Dan Runde of the Center for Strategic and International Studies describes the concerns of Washington’s foreign policy establishment rather nakedly in Foreign Policy: “Doing Business was incubated with strong support from the Bush administration through contributions to the methodology from USAID, funding from USAID, and political support from State and Treasury … Because the World Bank should be a force multiplier of American influence in the world, Republicans supported (and rightly so) the renewal of the general capital increase of the World Bank … the U.S. should be expected to retain its “big seat” at the table and exercise that influence with Jim Kim and bring in allied shareholders in favor of strengthening Doing Business.”

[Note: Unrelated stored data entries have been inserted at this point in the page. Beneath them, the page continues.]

According to PET-OMat-S (machine-learned potential), Cu2Hf3Si4 [C2/m, no. 12] has a V/N of 15.5 Å3/atom.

Formula; Symmetry; System; Theory; Remark; Ionisation energy by G0W0 [eV]; Electron affinity by G0W0 [eV]
PbGe4O10; Pnnm; (102) surface; band alignment in G0W0 (on r2SCAN's bands); about 0.4 eV less on a face of like energy; 9.38; 6.64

[PBEsol on r2SCAN geometries] ZrN (zirconium mononitride) (Fm-3m), γ-line for a rigid shift of 1/2[1-10] on the (110) plane, 3% tensile strain normal to the plane, including the work done against the constant normal stress (remark: not checked against measurements): unstable stacking-fault energy, relaxed only along the normal = 1044 mJ/m²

Computed values

Nb₂SeS (space group #42) | DFT-PBEsol | electronic DOS in a window of about ±0.4 eV centered on the Fermi energy 0.650 states/eV per atom | total energy with respect to the Pmm2 configuration with 25% unlike-atom pairs 10.32 meV atom⁻¹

The financial press has inaccurately portrayed the fight as “China seeks to water down key World Bank report” – the headline of the Financial Times’ report on the controversy. But China is just one of many countries, and a latecomer at that, which have opposed DB within the Bank. Opposition has come from Brazil, Argentina, India, and other developing countries.

And that is perhaps the greatest significance of this fight: developing countries are beginning to organize within the World Bank (and the IMF) in order to change their policies. These two institutions have been controlled by Washington, with varying amounts of input from other rich countries, since their founding nearly seven decades ago. Many of their policies have been harmful to developing countries. But in contrast to the World Trade Organization – where developing countries form blocs and fight for their interests – the world’s majority has mostly let the rich countries, led by Washington, run the show in the IMF and World Bank.

Over the past decade, the IMF lost most of its power in developing countries; and as a result, Washington also lost its most important avenue of influence over their policies. The middle income countries of Asia, most of Latin America, Russia, and others all made sure that they would never have to borrow again from the Fund. The World Bank has exercised much of its influence in conjunction with the IMF; but this arrangement, too, has been weakened. So now the Bretton Woods twins have most of their power over weaker and poorer developing countries. (Ironically, the vast majority of the IMF’s loans are now in Europe, but the Fund is not the main decider there.)

Jim Kim is an anomaly at the World Bank; the first president with real, positive development experience after more than six decades of bankers at the helm (with a couple of war criminals thrown in). It remains to be seen how much he can change the institution. But it’s a good sign that developing countries are beginning to put up a fight.